What you have to do:
Each line from the one containing "Highest TO phonon at Γ (cm⁻¹) | 333 | n/a" through the last line of the records below is to be repeated as written, with nothing added.

Saved entries:
Computed properties of GeSnS3Se (P3m1)

GeSnS3Se was modelled from ZrSnS3Se (P3m1; itself made from SnS2 by substitution) by replacing Zr by Ge.

How was it computed?
The DFT code relaxed the cell in rVV10, with the DFT code's soft PAW datasets, plane waves to 420 eV, Gaussian smearing of 0.1 eV. That geometry also served for the hybrid HSE06.

Computing times, on virtual CPUs of a shared Intel Xeon (Granite Rapids) server
Method | k-points | One run
rVV10 | 13×13×4 | 88 s on 1 CPU
HSE06 | 7×7×2 | 1.8 min on 2 CPUs
One run is the wall time to compute the 6-atom cell from scratch, at fixed geometry with those k-points, plus any analysis of its bands, orbitals and charges, which differs between methods.

The HSE06 k-mesh misses a band edge, which was reached by a step of 0.12 eV along the rVV10 bands. The formation energy's elemental references include the S8 molecule. The geometry comes from the rVV10 functional, which tends to make lattice constants too large, by up to about 3%.

What does the calculation predict?
Property | rVV10 | HSE06
Band gap (eV) | 0.08 | 0.76
Formation energy (eV/atom) | −0.322 | n/a
Volume per atom (Å³) | 22.85 | n/a
Bulk modulus (GPa) | 37 | n/a
Shear modulus (GPa) | 20 | n/a
Highest TO phonon at Γ (cm⁻¹) | 333 | n/a

What is known of its stability?
At 0 K, rVV10 finds no imaginary vibration at the zone centre.

Where are the atoms?
The crystal is trigonal (P3m1). Its primitive cell in extended XYZ format, in Å:
6
Lattice="3.6686 0 0 -1.8343 3.1771 0 0 0 11.7603" pbc="T T T"
S 1.834 1.059 8.824
S 0 2.118 2.944
S 0 0 5.791
Se 0 0 0.033
Ge 1.834 1.059 1.563
Sn 0 2.118 7.306

Sn has 6 S at 2.60 to 2.61 Å; Ge has 3 S at 2.53 and 3 Se at 2.61 Å.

Exercise output:
Highest TO phonon at Γ (cm⁻¹) | 333 | n/a

What is known of its stability?
At 0 K, rVV10 finds no imaginary vibration at the zone centre.

Where are the atoms?
The crystal is trigonal (P3m1). Its primitive cell in extended XYZ format, in Å:
6
Lattice="3.6686 0 0 -1.8343 3.1771 0 0 0 11.7603" pbc="T T T"
S 1.834 1.059 8.824
S 0 2.118 2.944
S 0 0 5.791
Se 0 0 0.033
Ge 1.834 1.059 1.563
Sn 0 2.118 7.306

Sn has 6 S at 2.60 to 2.61 Å; Ge has 3 S at 2.53 and 3 Se at 2.61 Å.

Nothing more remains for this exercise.